Profound clutter: Photographs of New York artist studios

The studio of William Merritt Chase in the Tenth Street Studio Building at 51 West 10th Street. Another appears below. [Smithsonian]

Take a look at these extraordinary photographs of artist studios in New York City from the late 19th century to the early 20th century, the interiors of apartment buildings and houses rendered into a lovely chaos.  Hopefully you’ll find them as inspiring as I do.  Off to make a mess in my apartment!

Click into each photo for greater detail:

Betti Richard, bronze sculptress, in her studio of towering religious figures.  She would later get married to the Austrian ambassador to the United Nations and spend “cocktail hour[s] as hostess and partygoer.” [Smithsonian]

Abraham Walkowitz, at his studio at 8 West 23rd Street. The artist, a Russian immigrant who spent his youth in the Lower East Side, is famous for his paintings of dancer Isadora Duncan. [Smithsonian]

 
Zelma Baylos in her studio at Carnegie Hall, taken between 1910-1915. The Carnegie Hall studios fostered the careers of hundreds of artists until 2010, when the remaining artists were evicted and the space turned into a music education center. [LOC]

Dr. Selma Burke in her Greenwich Village studio, date unknown.  Burke is best known for her plaque of Franklin D. Roosevelt hanging in Washington DC, long rumored to be the inspiration for the U.S. dime.  [Smithsonian]

Another image of William Merritt Chase‘s studio, taken sometime in 1900. Chase was an early American Impressionist painter and one of New York’s most admired art figures during the Gilded Age. [Smithsonian]

Leon Dabo in his Brooklyn studio, taken around 1910.  Dabo, primarily a landscape artist, was one of the organizers of the Armory Show of 1913. [Smithsonian]

John Sloan and his wife in their Staten Island studio, photographed by Berenice Abbott. [courtesy Staten Island Museum]


Bessie Potter Vonnoh, in her studio at 33 West 67th Street, taken sometime after she moved here in 1905. [LOC]

The photography studio of James L. Breese, nephew of Samuel Morse, taken in 1899. [NYPL]

Edward Hopper in his Washington Square studio, photographed in 1948, by the great Berenice Abbott. [Smithsonian]
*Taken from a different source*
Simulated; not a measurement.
{"formula": "Fr2CoF5", "space_group": "Pmmm", "property": "electric field gradients and quadrupole couplings", "method": {"name": "r²SCAN+U (U = 2.3 eV on Co)", "program": "dft", "known_error": "In our tests on 74 crystals, none a known magnet or with a U, 83 quadrupole couplings lay typically 10% from the measured ones, but small ones can be far off, and in four salts with nearly degenerate d orbitals Fe's Mössbauer splittings were mostly 1.6 to 3 times too large."}, "notes": ["The gradients are for atoms at rest. Vzz is the tensor's principal value of largest size. A coupling is the size of eQVzz/h, for the isotope's tabulated quadrupole moment Q (Stone, IAEA, INDC(NDS)-0833, 2021). A site's number counts its element's sites in the structure's order.", "We haven't compared a gradient at Fr1 and Fr2 with measurement, so the known error doesn't cover it.", "The gradients are those of the magnetic state, whose order, uneven filling of the orbitals or slight distortion can give a site a gradient or an asymmetry that the structure's symmetry forbids. Where it makes a site's atoms differ, the largest is given. An NQR line leaves out the hyperfine field of that order, which would split it.", "The values leave out spin–orbit coupling.", "The remaining notes are on the crystal's structure and ground state.", "Nearly all the compounds of Fr from which the hull is built are copies of like elements' compounds, so a missing competing phase is likelier than usual.", "In our tests on five chlorides and bromides, the gap in r²SCAN with a U was up to 1.5 eV too narrow. We have tested no fluoride, whose gap may be several eV too narrow.", "r²SCAN+U can choose the wrong magnetic order, or give one to a crystal that really has none.", "With a U, an order of the d orbitals can distort a crystal far more than it really does."], "caution": "Some of these results are doubtful; see the notes after them.", "values": {"sites": {"Fr1": {"Vzz_1e21_V_per_m2": 23.4, "asymmetry": 0.76}, "Fr2": {"Vzz_1e21_V_per_m2": 22.9, "asymmetry": 0.92}, "Co": {"Vzz_1e21_V_per_m2": 19.5, "asymmetry": 0.71, "Vzz_axis": "along c", "isotope": "59Co", "quadrupole_coupling_size_MHz": 198, "highest_NQR_line_MHz": 40.2}, "F1": {"Vzz_1e21_V_per_m2": 12.8, "asymmetry": 0.2}, "F2": {"Vzz_1e21_V_per_m2": 7.95, "asymmetry": 0.1}}}, "structure": {"cell": {"a": 4.061, "b": 6.653, "c": 6.749}, "sites": [["Fr", "1a", 0, 0, 0], ["Fr", "1g", 0, 0.5, 0.5], ["Co", "1d", 0.5, 0, 0.5], ["F", "1c", 0, 0, 0.5], ["F", "4v", 0.5, 0.198, 0.2989]], "relaxed_in": "r²SCAN+U (U = 2.3 eV on Co)", "starting_structure": "a guess, made by putting other elements into another crystal's structure, with its cell estimated from like compounds, by learned potentials and a fit to DFT's volumes"}, "ground_state": {"method": "r²SCAN+U", "program": "dft", "energy_above_hull_meV_per_atom": 0, "magnetic_order": "antiferromagnetic"}, "notes_on_the_results": {"notes": ["By Löwdin's projections, Co's d orbitals hold 6.72 electrons, and dxy + dx²−y² − (dxz + dyz)/2 − dz² is +0.76, with z along the axis of Vzz. These counts move charge from anions to cations, so they compare only between sites with like neighbours, and to about 0.03 electron. A positive imbalance makes Vzz more positive, but uneven p orbitals, which aren't counted, often outweigh it.", "Where the asymmetry is near 1, Vzz's sign and axis say little.", "The remaining notes are on the crystal's structure and ground state.", "The crystal's structure is within 0.1 Å of space group P4/mmm.", "The crystal's relaxation began in space group P4/mmm with 8 atoms in the primitive cell, and didn't keep that symmetry.", "The electrons with a U may settle in several states, and this is the lowest that a search found in this cell."]}, "run_times": {"this_property": ["r²SCAN+U single point with electric field gradients (16 atoms, 96 k-points, spin-polarised): 27 s on 16 vCPUs (Intel Xeon).", "r²SCAN+U single point (16 atoms, 96 k-points, spin-polarised): 30 s on 16 vCPUs (Intel Xeon).", "Together these used 15 vCPU-minutes."]}}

The studio of William Couper, which he shared with father-in-law and fellow sculptor Thomas Ball, taken between 1910-15. Located at 207 E. 17th Street, in Manhattan. [LOC]

1 reply on “Profound clutter: Photographs of New York artist studios”

This is fantastic! This is a really important photo for me. The couper-ball studio is incredible. This is a photo of my great great grandfather’s working place. THank you so much for sharing.